4. The millimeter-wave antenna-in-package according to any one of claims 1 to 3, wherein
the millimeter-wave antenna-in-package further comprises a second harmonic suppression
unit;
the second harmonic suppression unit comprises a second transmission part and a second
bent part, wherein the second transmission part extends along the first reference
direction, a first end of the second bent part is connected to a first end of the
second transmission part, and a second end of the second bent part and a second end
of the second transmission part form a second opening; and
the second end of the antenna matching stub is connected to the feeder transmission
strap through the first transmission part and the second transmission part that are
connected in sequence.
5. The millimeter-wave antenna-in-package according to claim 4, wherein
the second bent part comprises a second horizontal extension part and a second vertical
connection part; an extension direction of the second horizontal extension part is
parallel to the first reference direction, and an extension direction of the second
vertical connection part is perpendicular to the first reference direction;
a first end of the second vertical connection part is connected to the first end of
the second transmission part, and a second end of the second vertical connection part
is connected to a first end of the second horizontal extension part; a second end
of the second horizontal extension part and the second end of the second transmission
part form the second opening; and
a length of the second horizontal extension part is less than or equal to that of
the second transmission part.
6. The millimeter-wave antenna-in-package according to claim 5, wherein
the length of the second horizontal extension part is equal to 1/4 of a wavelength
of a third harmonic in the transmit signal of the millimeter-wave antenna-in-package.

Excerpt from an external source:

cores, its overlapping spheres, its cutoff and its box, and that of PySCF's basis. The box's reached 3.5% in tests with Cs, at 3 eV. VASP's error is given as a percentage only where the all-electron repulsion is over 3 eV. A null is a run that didn't converge or finish, as VASP's may not where its spheres overlap far.", "values": [{"distance_Å": 0.9, "all_electrons_eV": 160.2, "VASP_eV": {"Mg and Ta at 400 eV": 36.01, "Mg_pv and Ta_pv at 500 eV": 190.5, "Mg_sv_GW and Ta_sv_GW at 900 eV": 174.5}, "error_in_%": {"Mg and Ta at 400 eV": -77.5, "Mg_pv and Ta_pv at 500 eV": 18.9, "Mg_sv_GW and Ta_sv_GW at 900 eV": 9.0}}, {"distance_Å": 1.0, "all_electrons_eV": 106.4, "VASP_eV": {"Mg and Ta at 400 eV": 29.09, "Mg_pv and Ta_pv at 500 eV": 124.5, "Mg_sv_GW and Ta_sv_GW at 900 eV": 112.0}, "error_in_%": {"Mg and Ta at 400 eV": -72.7, "Mg_pv and Ta_pv at 500 eV": 17.0, "Mg_sv_GW and Ta_sv_GW at 900 eV": 5.3}}, {"distance_Å": 1.1, "all_electrons_eV": 70.76, "VASP_eV": {"Mg and Ta at 400 eV": 24.01, "Mg_pv and Ta_pv at 500 eV": 80.1, "Mg_sv_GW and Ta_sv_GW at 900 eV": 72.67}, "error_in_%": {"Mg and Ta at 400 eV": -66.1, "Mg_pv and Ta_pv at 500 eV": 13.2, "Mg_sv_GW and Ta_sv_GW at 900 eV": 2.7}}, {"distance_Å": 1.2, "all_electrons_eV": 46.8, "VASP_eV": {"Mg and Ta at 400 eV": 19.41, "Mg_pv and Ta_pv at 500 eV": 50.84, "Mg_sv_GW and Ta_sv_GW at 900 eV": 47.44}, "error_in_%": {"Mg and Ta at 400 eV": -58.5, "Mg_pv and Ta_pv at 500 eV": 8.6, "Mg_sv_GW and Ta_sv_GW at 900 eV": 1.4}}, {"distance_Å": 1.3, "all_electrons_eV": 30.94, "VASP_eV": {"Mg and Ta at 400 eV": 15.34, "Mg_pv and Ta_pv at 500 eV": 32.3, "Mg_sv_GW and Ta_sv_GW at 900 eV": 31.24}, "error_in_%": {"Mg and Ta at 400 eV": -50.4, "Mg_pv and Ta_pv at 500 eV": 4.4, "Mg_sv_GW and Ta_sv_GW at 900 eV": 1.0}}, {"distance_Å": 1.4, "all_electrons_eV": 20.63, "VASP_eV": {"Mg and Ta at 400 eV": 11.95, "Mg_pv and Ta_pv at 500 eV": 20.93, "Mg_sv_GW and Ta_sv_GW at 900 eV": 20.83}, "error_in_%": {"Mg and Ta at 400 eV": -42.1, "Mg_pv and Ta_pv at 500 eV": 1.5, "Mg_sv_GW and Ta_sv_GW at 900 eV": 1.0}}, {"distance_Å": 1.5, "all_electrons_eV": 13.94, "VASP_eV": {"Mg and Ta at 400 eV": 9.206, "Mg_pv and Ta_pv at 500 eV": 13.99, "Mg_sv_GW and Ta_sv_GW at 900 eV": 14.09}, "error_in_%": {"Mg and Ta at 400 eV": -33.9, "Mg_pv and Ta_pv at 500 eV": 0.4, "Mg_sv_GW and Ta_sv_GW at 900 eV": 1.1}}, {"distance_Å": 1.6, "all_electrons_eV": 9.541, "VASP_eV": 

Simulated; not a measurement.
{"material": "amorphous Zr₀.₆Tm₀.₄O₁.₈ on InP", "family": "amorphous insulators on silicon, germanium and other cubic channels", "design": {"channel": "InP", "host": "Zr", "guest": "Tm", "share": 0.4, "nitrogen": 0}, "what": "one cell of amorphous Zr₀.₆Tm₀.₄O₁.₈", "formula": "Tm14Zr21O63", "method": "Quenched from the melt with the learned potential PET-MAD, which also gave the vibrations, and relaxed with its cell in r²SCAN (our DFT code). The gap with vibrations is from one snapshot, so its difference from the gap at rest is noisy. A gap is at Γ. It passes over one filled level for every 20 anions, and up to as many empty ones that are spread over fewer than ten atoms. The optical permittivity is from r²SCAN in VASP.", "check_against_measurements": {"summary": "This method failed its check, against internal photoemission from one group on 12 channels and photoemission from seven groups on silicon. Between channels, a change in the insulator's conduction edge over the channel's valence edge was 0.68 eV off (root mean square), where 0.5 was allowed and predicting no change gives 0.70. A change of insulator was 0.69 eV off for electrons, against 0.64, and 0.87 for holes, against 0.92. Without silica, both were about twice as far off as predicting no change. Against internal photoemission, the conduction edges of insulators other than silica lay 0.5 eV too low on silicon, on average, and 0.5 eV too high on germanium. Barriers for holes were 0.7 eV too high on average, and Al₂O₃'s and HfO₂'s on silicon 0.9 to 2.3 eV too high. Nine of the alloy channels weren't compared, SiGe among them. The channel's gap, which the barrier for electrons subtracts, is unchecked, as are the density, the permittivity and the bonds.", "properties": {}}, "known_limit": "Where our DFT code holds a lanthanide's 4f shell in the core, it uses pslibrary's PAW files with an added f projector. That projector was set by agreement with VASP, so a repeat in VASP isn't wholly independent.", "caveats": ["The learned potential treated Tm as Lu. DFT has Tm with its 4f shell in the core, so the edges leave out any 4f levels.", "By our own rule, a cell is partly crystallised if its cations' strongest Bragg peak is over half a perfect crystal's. Glassy ones have 0.15 to 0.4 of it, and some lie between.", "The hybrid's gaps of these glasses can miss those of real films by about 2 eV either way. Silica's is 9.9 eV against a measured 8.9 (Afanas'ev and Stesmans, 2000)."], "quench_ps": 13.8, "partly_crystallised": false, "density_g_cm3": 6.606, "optical_permittivity_zz": 4.131, "gap_ev": {"r2scan": 4.423, "hse06": 5.492, "dielectric_dependent_pbe0": 6.182, "dielectric_dependent_pbe0_with_vibrations": 5.931}, "cations": {"Tm": {"anions_around": 6.786, "median_bond_angstrom": 2.255}, "Zr": {"anions_around": 6.143, "median_bond_angstrom": 2.116}}, "largest_force_left_ev_angstrom": 0.024, "structure_from_learned_potential": {"lattice_angstrom": [[11.013, 0.0, 0.0], [0.0, 11.013, 0.0], [0.0, 0.0, 11.013]], "sites_fractional": [["O", 0.526, 0.9918, 0.0262], ["Zr", 0.9499, 0.2196, 0.7274], ["O", 0.6517, 0.3824, 0.4024], ["O", 0.8077, 0.3278, 0.6574], ["Zr", 0.6973, 0.5615, 0.0676], ["Zr", 0.034, 0.932, 0.794], ["O", 0.1187, 0.2196, 0.6811], ["Zr", 0.4394, 0.8553, 0.1412], ["O", 0.6538, 0.64, 0.475], ["O", 0.143, 0.5233, 0.356], ["Tm", 0.1998, 0.377, 0.2374], ["O", 0.0311, 0.5338, 0.8438], ["O", 0.2037, 0.9537, 0.7374], ["O", 0.3207, 0.9731, 0.5083], ["O", 0.6073, 0.8734, 0.5293], ["Tm", 0.8417, 0.6383, 0.7974], ["Tm", 0.4153, 0.5785, 0.0305], ["Zr", 0.9122, 0.071, 0.2948], ["O", 0.3167, 0.9605, 0.2445], ["Zr", 0.1741, 0.7455, 0.038], ["O", 0.9935, 0.0994, 0.1265], ["O", 0.3157, 0.7072, 0.153], ["Zr", 0.2928, 0.2913, 0.9827], ["Tm", 0.6561, 0.8588, 0.9373], ["O", 0.1474, 0.6749, 0.6489], ["O", 0.374, 0.4095, 0.1255], ["O", 0.501, 0.2122, 0.2347], ["O", 0.9604, 0.0599, 0.617], ["O", 0.0913, 0.8627, 0.1686], ["Zr", 0.1989, 0.537, 0.7713], ["O", 0.8238, 0.186, 0.4035], ["O", 0.8025, 0.4772, 0.9084], ["Tm", 0.8016, 0.3366, 0.2686], ["O", 0.9317, 0.8109, 0.7143], ["O", 0.9595, 0.2778, 0.9128], ["O", 0.2674, 0.6417, 0.9091], ["O", 0.0062, 0.3711, 0.2187], ["O", 0.8391, 0.8257, 0.4907], ["O", 0.8669, 0.483, 0.3941], ["Zr", 0.2824, 0.8094, 0.6181], ["Zr", 0.2791, 0.5551, 0.4754], ["Tm", 0.7822, 0.9314, 0.6369], ["Tm", 0.3623, 0.1238, 0.3441], ["O", 0.5529, 0.569, 0.1878], ["O", 0.3723, 0.4297, 0.3828], ["O", 0.5541, 0.3395, 0.6692], ["Zr", 0.6555, 0.3864, 0.8173], ["O", 0.7973, 0.6845, 0.2327], ["Zr", 0.9897, 0.7328, 0.5431], ["Zr", 0.9735, 0.5648, 0.2725], ["O", 0.0356, 0.8355, 0.942], ["O", 0.8973, 0.588, 0.6112], ["O", 0.8289, 0.9186, 0.2711], ["O", 0.3949, 0.1217, 0.7132], ["O", 0.158, 0.4076, 0.0387], ["O", 0.567, 0.4942, 0.9356], ["O", 0.8011, 0.9572, 0.0124], ["Zr", 0.9812, 0.4427, 0.0037], ["Tm", 0.174, 0.8572, 0.3459], ["O", 0.3046, 0.3864, 0.8253], ["O", 0.5287, 0.7405, 0.0175], ["O", 0.2531, 0.2002, 0.1888], ["Tm", 0.3648, 0.0211, 0.8728], ["O", 0.912, 0.0645, 0.8314], ["O", 0.4556, 0.2118, 0.9587], ["O", 0.2854, 0.8981, 0.0072], ["O", 0.2918, 0.736, 0.4412], ["Tm", 0.6703, 0.229, 0.5355], ["Zr", 0.8613, 0.1326, 0.0007], ["O", 0.6614, 0.0784, 0.6564], ["O", 0.1119, 0.8776, 0.5386], ["O", 0.4366, 0.8714, 0.7191], ["O", 0.0327, 0.6281, 0.0989], ["O", 0.7064, 0.2261, 0.9267], ["Zr", 0.5143, 0.4053, 0.2625], ["O", 0.2288, 0.4457, 0.6098], ["Zr", 0.1468, 0.0751, 0.5529], ["O", 0.2497, 0.2077, 0.4787], ["Zr", 0.7062, 0.7886, 0.3599], ["O", 0.2173, 0.1293, 0.9439], ["O", 0.6971, 0.8017, 0.7598], ["O", 0.6807, 0.5528, 0.7091], ["O", 0.0234, 0.7213, 0.3643], ["O", 0.3816, 0.6417, 0.6347], ["Zr", 0.4945, 0.0129, 0.5978], ["Tm", 0.3561, 0.2931, 0.6386], ["Zr", 0.5895, 0.1813, 0.0777], ["Tm", 0.5651, 0.7111, 0.6435], ["O", 0.6488, 0.3627, 0.1362], ["Tm", 0.1785, 0.0391, 0.1143], ["O", 0.5663, 0.8552, 0.2675], ["O", 0.4996, 0.1557, 0.4821], ["O", 0.0823, 0.0447, 0.3708], ["O", 0.7811, 0.709, 0.9822], ["Tm", 0.9, 0.8147, 0.1119], ["O", 0.8478, 0.4831, 0.1342], ["Zr", 0.7521, 0.4999, 0.5364], ["O", 0.7713, 0.1608, 0.1638]]}, "structure_after_r2scan": {"lattice_angstrom": [[10.935, -0.076, -0.368], [-0.076, 11.216, -0.117], [-0.368, -0.117, 10.854]], "sites_fractional": [["O", 0.4965, 0.9708, 0.0187], ["Zr", 0.9638, 0.2184, 0.7198], ["O", 0.6597, 0.3878, 0.41], ["O", 0.8247, 0.3348, 0.6489], ["Zr", 0.6944, 0.5781, 0.0725], ["Zr", 0.0691, 0.9359, 0.841], ["O", 0.1376, 0.2211, 0.6913], ["Zr", 0.439, 0.8475, 0.1425], ["O", 0.6805, 0.6428, 0.4679], ["O", 0.1411, 0.5235, 0.3526], ["Tm", 0.1906, 0.3718, 0.2396], ["O", 0.0263, 0.5242, 0.8493], ["O", 0.2075, 0.9575, 0.7306], ["O", 0.3359, 0.9667, 0.508], ["O", 0.6151, 0.8764, 0.5318], ["Tm", 0.8607, 0.6589, 0.8172], ["Tm", 0.4062, 0.5676, 0.0278], ["Zr", 0.9096, 0.0793, 0.2912], ["O", 0.3153, 0.9573, 0.2334], ["Zr", 0.1512, 0.7273, 0.0373], ["O", 0.9687, 0.0517, 0.1048], ["O", 0.3091, 0.7089, 0.1467], ["Zr", 0.2761, 0.2817, 0.9888], ["Tm", 0.6179, 0.8489, 0.9104], ["O", 0.1657, 0.6779, 0.65], ["O", 0.3679, 0.4041, 0.1289], ["O", 0.5003, 0.215, 0.2417], ["O", 0.9664, 0.0809, 0.5926], ["O", 0.0814, 0.8469, 0.1636], ["Zr", 0.185, 0.5317, 0.7737], ["O", 0.8216, 0.19, 0.3988], ["O", 0.8027, 0.4944, 0.9195], ["Tm", 0.8045, 0.3394, 0.2695], ["O", 0.9696, 0.8378, 0.7155], ["O", 0.9434, 0.2737, 0.9074], ["O", 0.258, 0.6402, 0.9076], ["O", 0.9938, 0.3406, 0.2016], ["O", 0.8503, 0.8404, 0.4975], ["O", 0.8873, 0.4796, 0.3992], ["Zr", 0.2993, 0.8111, 0.6174], ["Zr", 0.2851, 0.5578, 0.4796], ["Tm", 0.8074, 0.9433, 0.6528], ["Tm", 0.3636, 0.119, 0.3457], ["O", 0.5524, 0.5645, 0.192], ["O", 0.3729, 0.4331, 0.386], ["O", 0.5521, 0.3354, 0.6721], ["Zr", 0.657, 0.399, 0.8181], ["O", 0.7994, 0.6985, 0.2278], ["Zr", 0.0021, 0.7477, 0.5544], ["Zr", 0.9705, 0.5802, 0.2779], ["O", 0.9942, 0.7937, 0.9373], ["O", 0.9118, 0.6068, 0.6254], ["O", 0.8198, 0.9315, 0.2729], ["O", 0.4013, 0.1192, 0.7141], ["O", 0.149, 0.3967, 0.0416], ["O", 0.5624, 0.4959, 0.9335], ["O", 0.76, 0.9669, 0.9819], ["Zr", 0.9677, 0.4316, 0.0148], ["Tm", 0.1787, 0.8548, 0.342], ["O", 0.2991, 0.392, 0.8418], ["O", 0.5195, 0.7291, 0.0202], ["O", 0.2468, 0.1978, 0.1856], ["Tm", 0.3577, 0.0246, 0.8722], ["O", 0.9281, 0.0574, 0.822], ["O", 0.4357, 0.1969, 0.9671], ["O", 0.2195, 0.8949, 0.9718], ["O", 0.2928, 0.7336, 0.4386], ["Tm", 0.678, 0.2314, 0.5332], ["Zr", 0.8405, 0.1295, 0.9785], ["O", 0.6812, 0.0864, 0.664], ["O", 0.1275, 0.8814, 0.5296], ["O", 0.4592, 0.8779, 0.7411], ["O", 0.0381, 0.5998, 0.1048], ["O", 0.6906, 0.2363, 0.9247], ["Zr", 0.5126, 0.4075, 0.2702], ["O", 0.2349, 0.4502, 0.6116], ["Zr", 0.1539, 0.0717, 0.5575], ["O", 0.2588, 0.2011, 0.4861], ["Zr", 0.7156, 0.7952, 0.3652], ["O", 0.1924, 0.1195, 0.9407], ["O", 0.7232, 0.7992, 0.7542], ["O", 0.6916, 0.5514, 0.7041], ["O", 0.0222, 0.7277, 0.3708], ["O", 0.404, 0.6531, 0.6244], ["Zr", 0.511, 0.0149, 0.6064], ["Tm", 0.3495, 0.2937, 0.6557], ["Zr", 0.5859, 0.1944, 0.0842], ["Tm", 0.5904, 0.7085, 0.627], ["O", 0.6399, 0.3599, 0.1398], ["Tm", 0.1637, 0.0335, 0.1182], ["O", 0.5661, 0.853, 0.272], ["O", 0.5157, 0.1375, 0.4766], ["O", 0.0902, 0.0445, 0.355], ["O", 0.7593, 0.7204, 0.9837], ["Tm", 0.8792, 0.844, 0.1015], ["O", 0.8394, 0.4892, 0.1475], ["Zr", 0.7785, 0.502, 0.542], ["O", 0.7748, 0.1657, 0.1542]]}, "run_times": ["r²SCAN and HSE06 on the channel's crystal in our DFT code (8 atoms): 28 s on 16 vCPUs (AMD EPYC).", "melt, quench and vibrations of the glass with PET-MAD, 6 runs (98 atoms): 2,028 to 2,115 s each on 4 vCPUs (AMD EPYC).", "r²SCAN relaxation of the glass in our DFT code, 6 runs (98 atoms): 185 to 569 s each on 16 vCPUs (AMD EPYC, Intel Xeon).", "levels of the glass in our DFT code, once with HSE06 and twice with dielectric-dependent PBE0, 6 runs (98 atoms): 231 to 616 s each on 16 vCPUs (AMD EPYC, Intel Xeon).", "melt and quench of the insulator on the channel with PET-MAD, 10 runs (240 atoms): 1,136 to 1,668 s each on 16 vCPUs (AMD EPYC).", "r²SCAN relaxation of the stack in our DFT code, 10 runs (240 atoms): 244 to 1,246 s each on 16 vCPUs (AMD EPYC, Intel Xeon)."]}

7. The millimeter-wave antenna-in-package according to any one of claims 4 to 6, wherein
the first bent part and the second bent part are located on a same side of an extension
line of the antenna matching stub.
8. The millimeter-wave antenna-in-package according to claim 7, wherein
an orientation of the first opening is opposite to an orientation of the second opening,
and the first vertical connection part and the second vertical connection part use
a same connection structure.
9. The millimeter-wave antenna-in-package according to any one of claims 1 to 8, wherein
the first antenna feeder is made of a same material and disposed at a same layer,
and forms an integrated structure.
10. The millimeter-wave antenna-in-package according to any one of claims 1 to 9, wherein
the millimeter-wave antenna-in-package further comprises a ground layer;
the radiation structure is located on an upper side of the ground layer; and the first
antenna feeder is located on a lower side of the ground layer.
11. The millimeter-wave antenna-in-package according to any one of claims 1 to 10, wherein
the millimeter-wave antenna-in-package further comprises a second antenna feeder;
the second antenna feeder and the first antenna feeder have a same structure; and
a connection line from a connection point of the first end of the antenna matching
stub in the first antenna feeder and the radiation structure to a center of the radiation
structure is perpendicular to a connection line from a connection point of the first
end of the antenna matching stub in the second antenna feeder and the radiation structure
to the center of the radiation structure.
12. The millimeter-wave antenna-in-package according to claim 11, wherein the first reference
direction of the first antenna feeder is perpendicular to a first reference direction
of the second antenna feeder.
13. The millimeter-wave antenna-in-package according to any one of claims 1 to 12, wherein
the radiation structure comprises a drive radiating element and a parasitic radiating
element that are disposed opposite to each other; and the first end of the antenna
matching stub is connected to the drive radiating element.
14. A terminal device, comprising a printed circuit board and the millimeter-wave antenna-in-package
according to any one of claims 1 to 13, wherein the millimeter-wave antenna-in-package
is connected to the printed circuit board.